We welcome all submissions that draw on data from South Asian languages (including Dravidian, Indo-Aryan, and Tibeto-Burman languages) to make novel insights into the nature of the language faculty.

We especially welcome submissions relevant to this year’s special theme of locality in South Asian languages. Constraints on long-distance dependencies have been part of linguistic theorizing for decades, but as data from previously less–studied languages and language families comes to light these theories must contend with the full range of attested patterns. South Asian languages have proved to play in invaluable role in advancing linguistic theory in this way; accounts of long-distance agreement in Hindi-Urdu (Bhatt 2005), long-distance wh-in-situ in Malayalam (Aravind 2018), and long relativization in Tibetan (Erlewine 2019) come to mind as three examples of recent contributions from different South Asian language families.

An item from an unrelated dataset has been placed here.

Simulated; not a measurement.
{"formula": "Tl2U3S8", "space_group": "C2/m", "property": "band gap", "method": {"name": "HSE06, without phonons or spin–orbit coupling", "program": "dft", "known_error": "We have no test on such magnets, and in our tests on four magnetic dioxides of actinides HSE06 missed the measured gap by 0.3 eV on average."}, "notes": ["Spin–orbit coupling, which is left out, may narrow or close this gap.", "In our tests on 202 insulators with thallium, it took 0.15 eV off the gap in the median, and up to 1.0.", "HSE06's band edges were sought on its k-mesh, at points where the ground state's bands lie at or near their edges, and where its own levels pointed to a narrower gap. So a place that symmetry doesn't fix is usually taken from those bands, and is only rough.", "HSE06 with spin–orbit coupling isn't set up here for magnets.", "Coordinates of k are in the reciprocal axes of the conventional cell.", "The remaining notes are on the crystal's structure and ground state.", "A partly filled 5f shell has several states in r²SCAN, and a calculation can end in one that is up to 0.1 eV per atom above the lowest, with another gap and another ranking of the magnetic orders.", "The ground state's moments on uranium are the spins alone, without the orbital moments that spin–orbit coupling brings. The real moments on uranium, and their order, may be quite different, or they may vanish.", "r²SCAN puts the filled 5f levels of uranium too high and the empty ones too low, which can close a gap, and then makes its magnetic order unreliable.", "r²SCAN+rVV10 can give a metal moments that are too large, or that the real one lacks, and can choose the wrong order."], "caution": "The crystal's structure or ground state is in some doubt; see the notes after the results.", "values": {"band_gap_eV": 0.33, "gap_type": "direct", "valence_top_at": "near k = (0.03, 0.47, −0.5)", "conduction_bottom_at": "near k = (0.03, 0.47, −0.5)", "least_direct_gap_eV": 0.33, "band_gap_with_spin_orbit_eV": null}, "structure": {"cell": {"a": 14.722, "b": 8.079, "c": 6.908, "beta": 109.14}, "sites": [["Tl", "4i", 0.2728, 0, 0.8424], ["U", "2a", 0, 0, 0], ["U", "4h", 0, 0.2591, 0.5], ["S", "4i", 0.0994, 0, 0.4013], ["S", "4i", 0.3907, 0, 0.5383], ["S", "8j", 0.1004, 0.2243, 0.8934]], "relaxed_in": "r²SCAN+rVV10", "starting_structure": "a calculated one from the Open Quantum Materials Database"}, "ground_state": {"method": "r²SCAN+rVV10", "program": "dft", "energy_above_hull_meV_per_atom": 69, "band_gap_eV": 0.0, "band_gap_with_spin_orbit_eV": 0.0, "magnetic_order": "ferrimagnetic", "kind_of_order_is_decided_in_this_method": false}, "notes_on_the_results": {"notes": ["Both edges belong to the majority spin.", "The conduction bands are as low at the zone-boundary point k = (0.5, 0.5, −0.5), to within 0.01 eV.", "The remaining notes are on the crystal's structure and ground state.", "The magnetic order is undecided, since the lowest states are too close to rank with confidence.", "The ground state's bands, in r²SCAN+rVV10, touch or overlap only slightly, and that functional can close a real gap.", "Spin–orbit coupling takes the ground state's density of states at the Fermi level from 0.09 to 0.14 per eV per atom."]}, "run_times": {"this_property": ["HSE06 single point with band energies, 4 runs (13 atoms, 48 k-points, spin-polarised): from 9.9 min to 29 min (both of those: bands at 5 k-points) on 32 vCPUs, summing to 68 min.", "PBEsol+U single point, with its SCF unconverged (13 atoms, 9 k-points, spin-polarised): 3.3 min on 4 vCPUs (Intel Xeon).", "PBEsol+U single point, 2 runs (13 atoms, 9 k-points, spin-polarised): 28 s to 3.3 min each on 4 vCPUs (Intel Xeon).", "PBEsol+U search for the lowest filling of the orbitals (13 atoms, 9 k-points, spin-polarised, light settings): 3.6 min on 4 vCPUs (Intel Xeon).", "Together these used 37 vCPU-hours."]}}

On that note, we welcome contributions that shed light on (anti-)locality restrictions in grammar with data from South Asian languages. We also welcome work in the realm of South Asian linguistics that examines locality from the perspective of external factors like acquisition, processing, and computational efficiency. While work on South Asian languages in these domains has historically been underrepresented in the literature, this has changed a great deal in recent years (see, for example, Chacón et al. 2016’s psycholinguistic study of locality in dependency formation in Bangla).

We particularly welcome submissions on under-researched and endangered South Asian languages.We encourage submissions from minority groups including researchers located in South Asia and other diaspora communities.We encourage interdisciplinary submissions that incorporate experimental, computational, acquisition or fieldwork into linguistic theory-building.